Wednesday, March 13th, 2013

SHINee – Dream Girl

What’s Korean for “Vuelve”? This! Or “Dwilo,” if you trust online translation.


[Video][Website]
[6.40]

Scott Mildenhall: It’s like a single from a boyband in a film set in the future, but now. Note to One Direction: more maximalism, less faxed-in revisions.
[7]

Brad Shoup: “Vuelve” is prime cutout pop, only Luis Miguel is a Big Deal and thus disqualified. I’m of the opinion that we’ve run out of sounds, leaving our musicians to be top-notch conservators. Plus, I can’t be so selfish as to want a killer melody imprisoned in one song; to do so is to ignore giant swaths of hip-hop and electronic music. Still, it’s on SHINee to justify their swipe: that arcing “dre-e-am gir-l” is enough.   I love the tension between that dutiful slap-bass and the downcast disco strokes, that bummer of a feeling you get when you crest and realize how much space is above you. These assholes did it again.
[8]

Sonya Nicholson: The best parts of this song are plagiarized from a much better song, so I have to give it a 0. Beyond that, between the glitch effects in the video, their accompanying sound effects, and the sudden hits of compressed sound on Wolf, I have to wonder whether there are too many hard drugs in the SM editing booth. Stick with the dance version of the video, it has really great choreography. 
[0]

Edward Okulicz: A couple of months ago, I rather liked SHINee’s “Dazzling Girl.” Today, the only thing I can remember is the chorus which went “DAZZLING GIRL! DAZZLING LOVE! AY-AY-AY!” and that it had a rather good rap bit. With considerable confidence today I am saying that in a few months the only thing I will remember about this song is “DREAM GIRL!” but that doesn’t even remotely matter while it’s playing right now.

....

[Exercise directions] According to the review page on SHINee's "Dream Girl", what score out of those shown did Sonya Nicholson give the song?

[Entries provided]
....

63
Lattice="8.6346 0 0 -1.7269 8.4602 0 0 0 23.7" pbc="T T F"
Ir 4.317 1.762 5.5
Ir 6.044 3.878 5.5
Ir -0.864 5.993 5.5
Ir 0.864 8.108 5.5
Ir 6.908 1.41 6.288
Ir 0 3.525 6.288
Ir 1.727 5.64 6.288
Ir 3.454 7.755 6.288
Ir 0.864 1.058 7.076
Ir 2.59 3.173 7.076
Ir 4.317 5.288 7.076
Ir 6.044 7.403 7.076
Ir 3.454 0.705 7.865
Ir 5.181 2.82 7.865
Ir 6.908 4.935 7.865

....

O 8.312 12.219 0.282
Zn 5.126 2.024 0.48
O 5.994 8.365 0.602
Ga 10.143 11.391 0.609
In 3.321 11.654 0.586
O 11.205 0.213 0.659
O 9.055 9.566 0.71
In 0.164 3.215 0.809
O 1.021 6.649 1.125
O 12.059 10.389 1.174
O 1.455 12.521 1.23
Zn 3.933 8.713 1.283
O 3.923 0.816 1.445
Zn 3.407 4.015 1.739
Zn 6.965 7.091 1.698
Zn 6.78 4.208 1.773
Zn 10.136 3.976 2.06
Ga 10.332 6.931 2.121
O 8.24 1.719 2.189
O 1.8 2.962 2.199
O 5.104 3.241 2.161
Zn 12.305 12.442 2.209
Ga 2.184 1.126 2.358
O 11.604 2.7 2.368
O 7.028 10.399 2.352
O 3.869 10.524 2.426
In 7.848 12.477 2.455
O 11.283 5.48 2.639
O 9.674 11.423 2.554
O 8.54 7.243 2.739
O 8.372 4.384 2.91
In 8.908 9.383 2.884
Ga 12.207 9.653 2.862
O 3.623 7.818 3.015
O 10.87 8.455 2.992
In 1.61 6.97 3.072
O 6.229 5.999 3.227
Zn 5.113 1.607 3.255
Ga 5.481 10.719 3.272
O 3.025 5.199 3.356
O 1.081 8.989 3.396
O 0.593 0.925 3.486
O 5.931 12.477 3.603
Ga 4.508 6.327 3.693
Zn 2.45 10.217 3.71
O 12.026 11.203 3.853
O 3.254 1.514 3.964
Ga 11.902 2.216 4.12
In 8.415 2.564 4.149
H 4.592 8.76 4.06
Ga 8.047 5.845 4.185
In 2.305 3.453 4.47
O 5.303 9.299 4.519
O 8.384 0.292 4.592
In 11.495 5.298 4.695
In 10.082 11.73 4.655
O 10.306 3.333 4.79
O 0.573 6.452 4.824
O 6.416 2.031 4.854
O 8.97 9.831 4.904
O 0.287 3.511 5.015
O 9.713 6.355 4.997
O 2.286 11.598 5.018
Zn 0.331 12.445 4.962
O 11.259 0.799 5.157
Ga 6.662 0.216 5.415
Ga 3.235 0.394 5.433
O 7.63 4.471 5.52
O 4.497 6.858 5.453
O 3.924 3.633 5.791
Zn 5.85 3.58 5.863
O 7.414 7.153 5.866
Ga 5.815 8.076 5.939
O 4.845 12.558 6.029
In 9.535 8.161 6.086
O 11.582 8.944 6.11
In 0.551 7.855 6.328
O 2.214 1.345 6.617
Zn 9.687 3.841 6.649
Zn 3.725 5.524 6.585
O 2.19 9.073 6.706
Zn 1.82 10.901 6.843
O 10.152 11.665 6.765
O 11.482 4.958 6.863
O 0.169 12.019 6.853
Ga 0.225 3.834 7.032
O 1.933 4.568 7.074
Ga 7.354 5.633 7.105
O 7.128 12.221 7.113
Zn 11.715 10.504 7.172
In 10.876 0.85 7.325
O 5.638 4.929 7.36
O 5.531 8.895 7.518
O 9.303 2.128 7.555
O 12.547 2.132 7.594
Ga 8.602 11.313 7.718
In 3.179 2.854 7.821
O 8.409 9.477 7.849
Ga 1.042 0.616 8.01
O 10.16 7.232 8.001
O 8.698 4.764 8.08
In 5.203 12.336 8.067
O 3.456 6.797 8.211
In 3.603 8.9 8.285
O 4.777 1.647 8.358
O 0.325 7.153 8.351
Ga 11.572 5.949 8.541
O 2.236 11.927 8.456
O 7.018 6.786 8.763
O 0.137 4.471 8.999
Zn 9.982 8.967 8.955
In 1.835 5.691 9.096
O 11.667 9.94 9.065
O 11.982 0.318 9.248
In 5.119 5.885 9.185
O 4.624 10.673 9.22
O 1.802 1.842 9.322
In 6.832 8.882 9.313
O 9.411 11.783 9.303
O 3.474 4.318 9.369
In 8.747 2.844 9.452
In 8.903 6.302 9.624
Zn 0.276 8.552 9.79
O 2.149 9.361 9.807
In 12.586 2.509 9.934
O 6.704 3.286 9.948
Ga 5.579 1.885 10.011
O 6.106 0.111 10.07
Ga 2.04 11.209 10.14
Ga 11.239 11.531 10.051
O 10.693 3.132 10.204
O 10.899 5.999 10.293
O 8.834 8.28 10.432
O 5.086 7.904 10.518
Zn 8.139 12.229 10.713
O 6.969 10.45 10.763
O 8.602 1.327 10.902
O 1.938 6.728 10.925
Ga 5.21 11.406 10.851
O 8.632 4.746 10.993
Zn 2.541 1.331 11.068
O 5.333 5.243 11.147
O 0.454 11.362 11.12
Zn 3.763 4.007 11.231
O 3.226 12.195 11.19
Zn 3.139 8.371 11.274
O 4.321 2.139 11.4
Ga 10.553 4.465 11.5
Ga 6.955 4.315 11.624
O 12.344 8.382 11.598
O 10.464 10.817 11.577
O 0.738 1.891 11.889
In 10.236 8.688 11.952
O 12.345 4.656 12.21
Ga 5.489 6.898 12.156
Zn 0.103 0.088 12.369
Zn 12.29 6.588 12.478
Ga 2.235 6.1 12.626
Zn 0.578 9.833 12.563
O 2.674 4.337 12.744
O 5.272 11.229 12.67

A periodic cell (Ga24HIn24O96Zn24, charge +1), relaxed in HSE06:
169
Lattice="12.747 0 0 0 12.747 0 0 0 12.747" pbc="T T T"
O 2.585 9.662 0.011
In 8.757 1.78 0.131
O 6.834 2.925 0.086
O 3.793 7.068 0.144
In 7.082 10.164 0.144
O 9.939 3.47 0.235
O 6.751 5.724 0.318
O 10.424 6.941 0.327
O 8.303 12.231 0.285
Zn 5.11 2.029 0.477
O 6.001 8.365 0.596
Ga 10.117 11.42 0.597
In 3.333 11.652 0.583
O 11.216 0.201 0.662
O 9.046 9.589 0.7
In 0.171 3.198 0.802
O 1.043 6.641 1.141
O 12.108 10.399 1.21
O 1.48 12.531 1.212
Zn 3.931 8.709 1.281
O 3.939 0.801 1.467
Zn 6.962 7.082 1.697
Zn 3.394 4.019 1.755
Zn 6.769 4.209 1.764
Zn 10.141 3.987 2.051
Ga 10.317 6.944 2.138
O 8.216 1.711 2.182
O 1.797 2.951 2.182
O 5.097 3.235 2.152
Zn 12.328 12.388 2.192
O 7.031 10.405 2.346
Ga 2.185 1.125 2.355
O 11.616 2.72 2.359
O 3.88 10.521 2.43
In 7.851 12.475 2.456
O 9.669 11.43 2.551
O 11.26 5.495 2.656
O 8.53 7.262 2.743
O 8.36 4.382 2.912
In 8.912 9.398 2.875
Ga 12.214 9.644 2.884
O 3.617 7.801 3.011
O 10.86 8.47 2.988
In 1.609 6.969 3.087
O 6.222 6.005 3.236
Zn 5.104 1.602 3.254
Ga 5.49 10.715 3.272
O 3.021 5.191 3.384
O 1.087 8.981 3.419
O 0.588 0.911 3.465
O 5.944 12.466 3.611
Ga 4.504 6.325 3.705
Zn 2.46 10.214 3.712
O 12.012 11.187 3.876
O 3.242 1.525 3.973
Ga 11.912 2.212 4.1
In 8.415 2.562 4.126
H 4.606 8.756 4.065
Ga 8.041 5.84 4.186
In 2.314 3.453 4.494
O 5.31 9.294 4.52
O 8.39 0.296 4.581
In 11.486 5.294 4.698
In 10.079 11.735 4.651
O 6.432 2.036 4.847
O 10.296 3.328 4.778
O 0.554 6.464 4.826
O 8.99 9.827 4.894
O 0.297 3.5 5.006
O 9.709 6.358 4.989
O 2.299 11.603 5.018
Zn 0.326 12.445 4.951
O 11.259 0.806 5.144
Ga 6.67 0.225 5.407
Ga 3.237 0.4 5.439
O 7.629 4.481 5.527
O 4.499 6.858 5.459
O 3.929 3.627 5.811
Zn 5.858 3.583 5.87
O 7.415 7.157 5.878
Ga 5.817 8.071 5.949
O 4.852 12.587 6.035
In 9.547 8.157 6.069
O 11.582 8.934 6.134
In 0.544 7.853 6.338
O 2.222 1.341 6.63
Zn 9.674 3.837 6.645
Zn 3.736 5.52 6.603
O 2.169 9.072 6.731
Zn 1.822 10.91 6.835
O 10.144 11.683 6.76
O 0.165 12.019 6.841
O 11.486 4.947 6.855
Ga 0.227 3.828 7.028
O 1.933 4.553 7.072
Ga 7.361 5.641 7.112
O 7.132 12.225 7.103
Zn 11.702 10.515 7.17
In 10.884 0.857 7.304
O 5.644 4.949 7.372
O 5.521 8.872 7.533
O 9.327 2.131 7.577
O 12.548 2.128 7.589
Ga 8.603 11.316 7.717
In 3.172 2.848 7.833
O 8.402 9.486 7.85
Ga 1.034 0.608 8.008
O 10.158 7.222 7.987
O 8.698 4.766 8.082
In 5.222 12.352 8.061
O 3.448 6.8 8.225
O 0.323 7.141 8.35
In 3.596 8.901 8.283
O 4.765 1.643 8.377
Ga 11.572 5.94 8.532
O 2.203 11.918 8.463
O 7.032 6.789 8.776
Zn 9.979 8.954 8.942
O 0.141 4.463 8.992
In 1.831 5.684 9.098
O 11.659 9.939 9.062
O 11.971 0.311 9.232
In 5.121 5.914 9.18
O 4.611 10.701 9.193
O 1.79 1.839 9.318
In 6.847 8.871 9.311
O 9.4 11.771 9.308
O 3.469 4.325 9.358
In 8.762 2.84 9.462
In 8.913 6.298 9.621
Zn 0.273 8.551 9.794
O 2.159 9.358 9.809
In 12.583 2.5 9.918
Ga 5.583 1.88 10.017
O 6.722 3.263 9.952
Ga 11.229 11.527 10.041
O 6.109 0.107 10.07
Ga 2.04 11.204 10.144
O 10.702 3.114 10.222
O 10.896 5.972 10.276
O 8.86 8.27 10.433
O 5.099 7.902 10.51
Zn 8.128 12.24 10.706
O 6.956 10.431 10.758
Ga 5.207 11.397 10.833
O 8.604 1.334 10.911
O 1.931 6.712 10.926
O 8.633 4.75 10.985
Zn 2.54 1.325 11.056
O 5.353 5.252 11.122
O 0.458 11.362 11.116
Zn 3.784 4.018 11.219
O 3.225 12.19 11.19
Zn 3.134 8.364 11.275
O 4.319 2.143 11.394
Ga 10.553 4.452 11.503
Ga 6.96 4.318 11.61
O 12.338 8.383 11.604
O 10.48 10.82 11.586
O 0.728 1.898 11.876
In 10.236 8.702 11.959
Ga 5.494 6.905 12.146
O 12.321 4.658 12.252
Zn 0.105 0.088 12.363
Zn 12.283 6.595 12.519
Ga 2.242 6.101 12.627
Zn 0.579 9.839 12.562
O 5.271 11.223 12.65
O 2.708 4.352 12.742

....

[Problem solution] 0